Custom hook scripts

The pki-realm script supports usage of a custom hook scripts located in the /etc/pki/hooks/ directory. These scripts will be executed in alphabetical order (see run-parts(8) for more details) within a special environment. You can use that to perform operations after certain actions like creation of a new PKI realm, or activation of a new certificate.

Execution environment

The hook scripts will be executed by the root account inside the PKI hook directory (/etc/pki/hooks/), with a set of $PKI_SCRIPT_* environment variables:

$PKI_SCRIPT_REALM

Contains the name of the current PKI realm.

$PKI_SCRIPT_FQDN

Contains Fully Qualified Domain Name used as the default domain if the realm does not specify one in it's name.

$PKI_SCRIPT_SUBJECT

Contains the Distinguished Name, or subject of the certificate, each element separated by the / character, similar to the format of the openssl req -subj option.

$PKI_SCRIPT_DOMAINS

List of apex (root) domains configured for the realm, separated by the / character.

$PKI_SCRIPT_SUBDOMAINS

List of subdomains which should be added to each apex domain, each one separated by the / character. The special _wildcard_ name means a wildcard subdomain (*.example.com).

$PKI_SCRIPT_PRIVATE_KEY

Absolute path to the private key of the current PKI realm.

$PKI_SCRIPT_DEFAULT_CRT

Absolute path to the current PKI realm certificate chain, expected to be used in the application configuration files.

## Check your understanding
**A)** Using the text on custom hook scripts, explain in one or two sentences what someone can use these scripts for, including the two actions it gives as examples.
**B)** According to the text on custom hook scripts, which account executes the hook scripts?
**C)** Check each statement against the text on custom hook scripts. Reply yes if it agrees and no if it does not, and quote the words that decide it. (i) The scripts are run in alphabetical order. (ii) $PKI_SCRIPT_PRIVATE_KEY holds a relative path. (iii) The apex domains in $PKI_SCRIPT_DOMAINS are separated by the / character.

## Given data
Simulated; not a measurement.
{"formula": "Hf2FePdSb2", "space_group": "I-42d", "property": "piezoelectric response", "method": {"name": "r²SCAN, from the Berry phases and stresses of strained cells, the Born charges and the vibrations at Γ, at 0 K", "program": "dft", "known_error": "In our tests of r²SCAN on three crystals like wurtzite, d₃₃ was 2 to 20% from the measured one, and a soft crystal's coefficients, or those whose electrons' and atoms' parts largely cancel, can be much further off."}, "notes": ["The coefficients are the independent ones of one domain, in Voigt's notation, with x along a and y in the plane of a and b. e is for a held strain, and d for a free crystal. Both change sign in the inverted crystal.", "The values leave out spin–orbit coupling."], "caution": "The crystal's structure or ground state is in some doubt; see the notes after the results.", "values": {"largest_longitudinal_e_C_per_m2": 0.48, "largest_longitudinal_d_pC_per_N": 3.3, "largest_shear_d_pC_per_N": 8.3, "size_of_hydrostatic_d_pC_per_N": 0.0, "largest_longitudinal_g_mV_m_per_N": 14.1, "largest_thickness_coupling_k2_percent": 0.4, "largest_shear_thickness_coupling_k2_percent": 1.2, "largest_clamped_film_e31f_C_per_m2": 0.62, "largest_harvesting_figure_GPa": 1.6, "e_C_per_m2": {"e14": 0.33, "e36": 0.58}, "d_pC_per_N": {"d14": 4.5, "d36": 8.3}, "elastic_constants_GPa": {"C11": 237, "C12": 101, "C13": 94.9, "C33": 249, "C44": 72.9, "C66": 69.7}}, "structure": {"cell": {"a": 6.207, "c": 12.28}, "sites": [["Hf", "8d", 0.2379, 0.25, 0.125], ["Fe", "4a", 0, 0, 0], ["Pd", "4b", 0, 0, 0.5], ["Sb", "8d", 0.7655, 0.25, 0.125]], "relaxed_in": "r²SCAN", "starting_structure": "a calculated one from the Open Quantum Materials Database"}, "ground_state": {"method": "r²SCAN", "program": "dft", "energy_above_hull_meV_per_atom": 0, "magnetic_order": "none"}, "notes_on_the_results": {"notes": ["The longitudinal e is largest in size along (x, y, z) = (0.58, 0.58, 0.58), at +0.48 C/m². Of that, +0.12 comes from the electrons with the atoms held, and +0.36 from the atoms' shifts.", "A plate's most nearly longitudinal thickness vibration has a coupling k² of up to 0.4%, with the plate's normal along (x, y, z) = (0.58, 0.58, 0.57). Along it, the static permittivity with the cell held is 26.4, and the stiffness against stretching is 241 GPa. A shear thickness vibration's k² is up to 1.2%, with the normal along (x, y, z) = (0.72, 0.00, 0.70). Its motion is along (x, y, z) = (0.00, 1.00, 0.00), with an e of 0.45 C/m² in size and a stiffness at zero field of 71.3 GPa. The static permittivity along that normal is 26.6.", "In a film that its substrate holds in the plane, the transverse coefficient e₃₁,f, which is the charge on its faces for a stretch in the plane, is up to 0.62 C/m² in size, with the film's normal along (x, y, z) = (0.38, 0.38, 0.85). With that normal, e₃₁,f is −0.62 C/m² for a stretch along (x, y, z) = (0.71, −0.71, 0.00), against +0.08 for one across that. Of the −0.62, −0.15 comes from the electrons with the atoms held, and −0.47 from the atoms' shifts, to which the vibration at 227 cm⁻¹ (83% Fe and 12% Sb, by kinetic energy) gives −0.44. The harvesting figure e₃₁,f²/ε is up to 1.6 GPa, with the normal along (x, y, z) = (0.39, 0.39, 0.84), where the film's relative permittivity is 27.1.", "In size, the largest longitudinal d is 3.3 pC/N, along (x, y, z) = (0.58, 0.58, 0.58). The largest voltage coefficient g of a plate with electrodes on its faces, which is d over the free crystal's permittivity, both along its normal, is 14.1 mV m/N, along (x, y, z) = (0.58, 0.58, 0.57). The largest shear coefficient of any cut is 8.3 pC/N in size, with the field along c, and the shear in the plane normal to the field. The crystal isn't polar, so an equal pressure on all sides gives no polarisation.", "The remaining notes are on the crystal's structure and ground state.", "Without spin–orbit coupling, a narrow gap in r²SCAN of a compound of Sb, Te, Hg or Tl can be too wide as well as too narrow."]}, "run_times": {"this_property": ["r²SCAN DFPT Γ-point phonons, permittivity and Born charges with their ground state (12 atoms, 5×5×5 k-mesh, further k-points of its own for the field's response): 76 s on 16 vCPUs (AMD EPYC).", "r²SCAN single point with Berry-phase polarisation, 3 runs (12 atoms, 6×6×6 k-mesh): 38 to 57 s each on 4 vCPUs (AMD EPYC), summing to 2.5 min.", "r²SCAN single point with Berry-phase polarisation, 2 runs (12 atoms, 6×6×6 k-mesh): 19 to 26 s each on 16 vCPUs (AMD EPYC).", "Together these used 42 vCPU-minutes."]}}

## Exercise solutions
**A)** Custom hook scripts can be used to perform operations after certain actions. The examples given are the creation of a new PKI realm and the activation of a new certificate.

**B)** The root account.

**C)**
(i) Yes: "These scripts will be executed in alphabetical order".
(ii) No: "Absolute path to the private key of the current PKI realm."
(iii) Yes: "List of apex (root) domains configured for the realm, separated by the / character."